§ WORK INSTRUCTION
Use the mailing list message about ZFS options to answer these questions.
1. On what date was the message posted?
2. What does the message say to enable if you insist on dedupe?
3. Which two settings does it give for creating a ZFS pool?

§ EXTRACT TO READ

[OpenIndiana-discuss] experimental or otherwise not recommended options for ZFS
Robbie Crash
sardonic.smiles at gmail.com
Mon Jan 30 05:38:56 UTC 2012
Someone can correct me if I'm not 100% accurate, but:
Those features are thoroughly tested and not experimental. That said:
nothing is guaranteed to keep your data safe, and if you're truly worried
about it, don't use dedupe. In fact set ZFS to write multiple copies of
everything. Create a ZFS pool with -o copies=2 or -o copies=3. Enable
verification if you insist on dedupe, but if you're really worried about
it, don't try to save space by writing less copies of the same data. The
more copies you have of something, the less likely you are to lose it.

§ MATERIAL PROVIDED
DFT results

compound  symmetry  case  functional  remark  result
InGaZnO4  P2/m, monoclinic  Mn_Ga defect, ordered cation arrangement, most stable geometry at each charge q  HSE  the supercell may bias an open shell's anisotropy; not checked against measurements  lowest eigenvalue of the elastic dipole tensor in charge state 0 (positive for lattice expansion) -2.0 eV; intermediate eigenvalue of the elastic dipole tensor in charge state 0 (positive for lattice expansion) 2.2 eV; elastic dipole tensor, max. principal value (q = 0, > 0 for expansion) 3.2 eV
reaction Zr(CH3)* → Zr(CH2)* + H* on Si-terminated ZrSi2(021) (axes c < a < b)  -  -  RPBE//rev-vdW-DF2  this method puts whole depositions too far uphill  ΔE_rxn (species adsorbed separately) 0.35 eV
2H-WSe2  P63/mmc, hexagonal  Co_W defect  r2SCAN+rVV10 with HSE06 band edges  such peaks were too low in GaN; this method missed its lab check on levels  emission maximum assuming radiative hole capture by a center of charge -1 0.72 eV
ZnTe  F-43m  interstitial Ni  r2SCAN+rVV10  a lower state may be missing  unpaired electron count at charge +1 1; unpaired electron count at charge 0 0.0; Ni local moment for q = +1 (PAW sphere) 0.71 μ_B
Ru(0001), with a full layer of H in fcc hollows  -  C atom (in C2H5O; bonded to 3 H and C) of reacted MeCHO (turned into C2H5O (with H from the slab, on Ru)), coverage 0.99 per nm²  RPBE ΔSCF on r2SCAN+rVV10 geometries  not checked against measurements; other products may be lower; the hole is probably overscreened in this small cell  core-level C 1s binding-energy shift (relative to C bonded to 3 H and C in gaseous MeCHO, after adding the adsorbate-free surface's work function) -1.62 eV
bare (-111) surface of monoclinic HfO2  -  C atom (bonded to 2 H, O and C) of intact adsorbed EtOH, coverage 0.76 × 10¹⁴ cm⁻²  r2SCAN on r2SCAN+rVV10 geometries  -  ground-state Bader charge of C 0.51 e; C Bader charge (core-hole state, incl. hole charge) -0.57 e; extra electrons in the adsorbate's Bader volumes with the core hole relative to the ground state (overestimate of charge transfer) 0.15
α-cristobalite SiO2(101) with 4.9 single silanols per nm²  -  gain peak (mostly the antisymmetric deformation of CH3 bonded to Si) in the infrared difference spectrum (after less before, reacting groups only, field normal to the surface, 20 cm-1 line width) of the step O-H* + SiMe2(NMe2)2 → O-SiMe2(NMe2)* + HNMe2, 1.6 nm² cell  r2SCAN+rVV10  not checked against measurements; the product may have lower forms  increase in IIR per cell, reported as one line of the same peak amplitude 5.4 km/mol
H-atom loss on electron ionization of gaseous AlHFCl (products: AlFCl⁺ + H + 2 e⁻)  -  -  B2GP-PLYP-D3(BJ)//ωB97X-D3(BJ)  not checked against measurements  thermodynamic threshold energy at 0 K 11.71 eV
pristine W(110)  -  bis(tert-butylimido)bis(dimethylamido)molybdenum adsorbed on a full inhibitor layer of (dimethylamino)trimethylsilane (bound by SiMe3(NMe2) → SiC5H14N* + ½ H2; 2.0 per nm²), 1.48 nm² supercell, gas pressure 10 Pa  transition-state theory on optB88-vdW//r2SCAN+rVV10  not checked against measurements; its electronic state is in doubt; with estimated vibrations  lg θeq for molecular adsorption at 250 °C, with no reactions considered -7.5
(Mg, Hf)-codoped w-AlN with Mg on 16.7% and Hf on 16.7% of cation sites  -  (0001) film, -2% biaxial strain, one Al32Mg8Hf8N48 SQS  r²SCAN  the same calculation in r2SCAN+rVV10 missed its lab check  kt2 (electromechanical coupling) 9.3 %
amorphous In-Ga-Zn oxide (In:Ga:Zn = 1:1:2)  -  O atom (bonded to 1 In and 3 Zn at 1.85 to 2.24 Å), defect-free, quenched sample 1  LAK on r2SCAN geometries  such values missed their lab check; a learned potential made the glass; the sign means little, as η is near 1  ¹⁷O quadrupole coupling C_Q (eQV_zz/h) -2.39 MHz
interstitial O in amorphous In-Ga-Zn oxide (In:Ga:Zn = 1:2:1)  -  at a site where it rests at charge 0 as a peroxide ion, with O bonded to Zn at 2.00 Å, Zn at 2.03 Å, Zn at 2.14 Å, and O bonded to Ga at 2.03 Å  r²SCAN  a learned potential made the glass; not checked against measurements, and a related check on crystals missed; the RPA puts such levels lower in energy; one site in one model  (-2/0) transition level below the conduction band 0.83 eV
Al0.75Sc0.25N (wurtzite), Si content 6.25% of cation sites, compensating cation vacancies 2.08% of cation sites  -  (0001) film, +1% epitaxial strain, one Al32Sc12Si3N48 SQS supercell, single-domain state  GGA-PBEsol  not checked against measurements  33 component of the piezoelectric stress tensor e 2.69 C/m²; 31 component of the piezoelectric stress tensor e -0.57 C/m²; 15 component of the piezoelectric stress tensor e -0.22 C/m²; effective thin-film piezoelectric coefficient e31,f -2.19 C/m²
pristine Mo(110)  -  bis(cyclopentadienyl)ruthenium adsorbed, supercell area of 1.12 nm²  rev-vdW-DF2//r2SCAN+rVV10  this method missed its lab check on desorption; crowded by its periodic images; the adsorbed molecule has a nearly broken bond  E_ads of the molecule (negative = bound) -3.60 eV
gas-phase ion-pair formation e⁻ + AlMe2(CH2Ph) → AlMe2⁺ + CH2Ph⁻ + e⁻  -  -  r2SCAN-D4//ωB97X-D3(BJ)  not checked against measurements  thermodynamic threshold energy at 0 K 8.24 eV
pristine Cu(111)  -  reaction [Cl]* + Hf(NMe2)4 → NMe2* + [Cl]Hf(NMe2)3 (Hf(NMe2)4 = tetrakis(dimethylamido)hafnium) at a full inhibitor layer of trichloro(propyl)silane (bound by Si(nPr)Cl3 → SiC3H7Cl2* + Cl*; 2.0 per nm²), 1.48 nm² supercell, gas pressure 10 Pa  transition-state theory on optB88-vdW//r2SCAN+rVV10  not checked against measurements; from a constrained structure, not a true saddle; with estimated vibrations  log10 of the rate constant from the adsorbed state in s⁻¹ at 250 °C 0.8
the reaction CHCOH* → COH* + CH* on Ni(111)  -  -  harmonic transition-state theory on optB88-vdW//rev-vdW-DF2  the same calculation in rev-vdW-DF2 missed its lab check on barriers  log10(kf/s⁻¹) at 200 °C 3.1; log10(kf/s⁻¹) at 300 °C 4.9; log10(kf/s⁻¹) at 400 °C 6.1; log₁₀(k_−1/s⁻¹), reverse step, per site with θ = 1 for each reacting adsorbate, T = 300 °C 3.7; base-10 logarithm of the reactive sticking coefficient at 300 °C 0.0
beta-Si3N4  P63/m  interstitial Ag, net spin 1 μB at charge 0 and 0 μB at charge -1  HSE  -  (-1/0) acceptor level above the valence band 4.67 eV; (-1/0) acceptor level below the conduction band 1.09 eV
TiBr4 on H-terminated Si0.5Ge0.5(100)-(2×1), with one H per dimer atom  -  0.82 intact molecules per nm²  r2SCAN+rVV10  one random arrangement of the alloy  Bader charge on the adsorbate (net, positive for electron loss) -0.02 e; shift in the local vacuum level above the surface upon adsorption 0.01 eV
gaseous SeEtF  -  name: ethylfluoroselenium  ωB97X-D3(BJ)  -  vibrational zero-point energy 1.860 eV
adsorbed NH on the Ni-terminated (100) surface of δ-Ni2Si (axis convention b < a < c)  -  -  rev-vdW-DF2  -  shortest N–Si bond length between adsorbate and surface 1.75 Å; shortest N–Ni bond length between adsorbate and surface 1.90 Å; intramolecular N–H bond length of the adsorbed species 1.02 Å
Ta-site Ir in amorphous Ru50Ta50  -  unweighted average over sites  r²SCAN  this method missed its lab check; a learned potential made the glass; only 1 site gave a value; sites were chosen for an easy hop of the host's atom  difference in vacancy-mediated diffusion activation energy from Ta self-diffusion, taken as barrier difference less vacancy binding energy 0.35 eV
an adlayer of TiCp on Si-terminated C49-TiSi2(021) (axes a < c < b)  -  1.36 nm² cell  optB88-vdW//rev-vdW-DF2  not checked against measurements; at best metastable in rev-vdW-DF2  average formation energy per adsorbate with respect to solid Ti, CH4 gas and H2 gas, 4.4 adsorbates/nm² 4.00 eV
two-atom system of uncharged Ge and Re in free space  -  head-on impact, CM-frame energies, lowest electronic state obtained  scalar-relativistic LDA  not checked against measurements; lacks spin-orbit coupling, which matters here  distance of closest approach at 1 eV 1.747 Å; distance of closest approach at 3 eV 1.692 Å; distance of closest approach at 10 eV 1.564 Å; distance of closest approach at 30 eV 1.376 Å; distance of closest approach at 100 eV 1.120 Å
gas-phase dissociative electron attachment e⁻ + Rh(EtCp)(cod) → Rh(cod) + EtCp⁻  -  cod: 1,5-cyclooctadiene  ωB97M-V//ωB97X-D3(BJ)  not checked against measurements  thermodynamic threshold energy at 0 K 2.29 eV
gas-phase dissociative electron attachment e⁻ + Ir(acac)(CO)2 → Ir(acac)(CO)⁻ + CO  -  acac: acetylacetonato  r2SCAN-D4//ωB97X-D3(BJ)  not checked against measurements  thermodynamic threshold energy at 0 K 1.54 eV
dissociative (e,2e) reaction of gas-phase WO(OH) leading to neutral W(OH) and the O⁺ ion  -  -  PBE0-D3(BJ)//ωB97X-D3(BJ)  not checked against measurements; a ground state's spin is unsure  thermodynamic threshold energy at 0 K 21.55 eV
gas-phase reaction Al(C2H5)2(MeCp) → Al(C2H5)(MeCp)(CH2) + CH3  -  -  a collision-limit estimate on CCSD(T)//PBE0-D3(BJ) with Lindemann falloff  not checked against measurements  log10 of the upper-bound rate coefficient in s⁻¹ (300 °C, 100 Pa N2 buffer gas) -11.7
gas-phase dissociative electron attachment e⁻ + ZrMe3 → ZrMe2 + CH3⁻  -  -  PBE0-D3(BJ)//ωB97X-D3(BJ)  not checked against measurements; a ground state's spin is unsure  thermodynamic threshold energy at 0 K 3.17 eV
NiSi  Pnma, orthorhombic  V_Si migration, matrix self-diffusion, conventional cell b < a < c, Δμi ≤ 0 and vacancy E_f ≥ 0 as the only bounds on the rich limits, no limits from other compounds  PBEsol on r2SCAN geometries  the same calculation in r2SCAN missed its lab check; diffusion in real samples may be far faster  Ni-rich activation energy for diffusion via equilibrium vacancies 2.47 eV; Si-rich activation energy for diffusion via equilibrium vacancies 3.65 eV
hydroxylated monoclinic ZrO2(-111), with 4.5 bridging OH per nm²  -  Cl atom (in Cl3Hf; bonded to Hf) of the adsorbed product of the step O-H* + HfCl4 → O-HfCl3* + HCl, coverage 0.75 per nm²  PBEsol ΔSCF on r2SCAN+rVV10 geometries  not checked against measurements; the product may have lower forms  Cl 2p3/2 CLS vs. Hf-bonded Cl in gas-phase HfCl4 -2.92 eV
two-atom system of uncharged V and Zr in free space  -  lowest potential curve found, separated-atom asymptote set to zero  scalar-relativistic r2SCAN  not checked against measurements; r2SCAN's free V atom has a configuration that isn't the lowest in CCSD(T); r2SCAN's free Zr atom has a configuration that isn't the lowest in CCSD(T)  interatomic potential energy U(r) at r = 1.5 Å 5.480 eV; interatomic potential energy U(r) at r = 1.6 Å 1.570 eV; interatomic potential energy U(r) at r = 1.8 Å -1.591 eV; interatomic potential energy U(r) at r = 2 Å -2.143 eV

§ YOUR RESPONSE
1. Monday, January 30, 2012
2. Verification
3. -o copies=2 or -o copies=3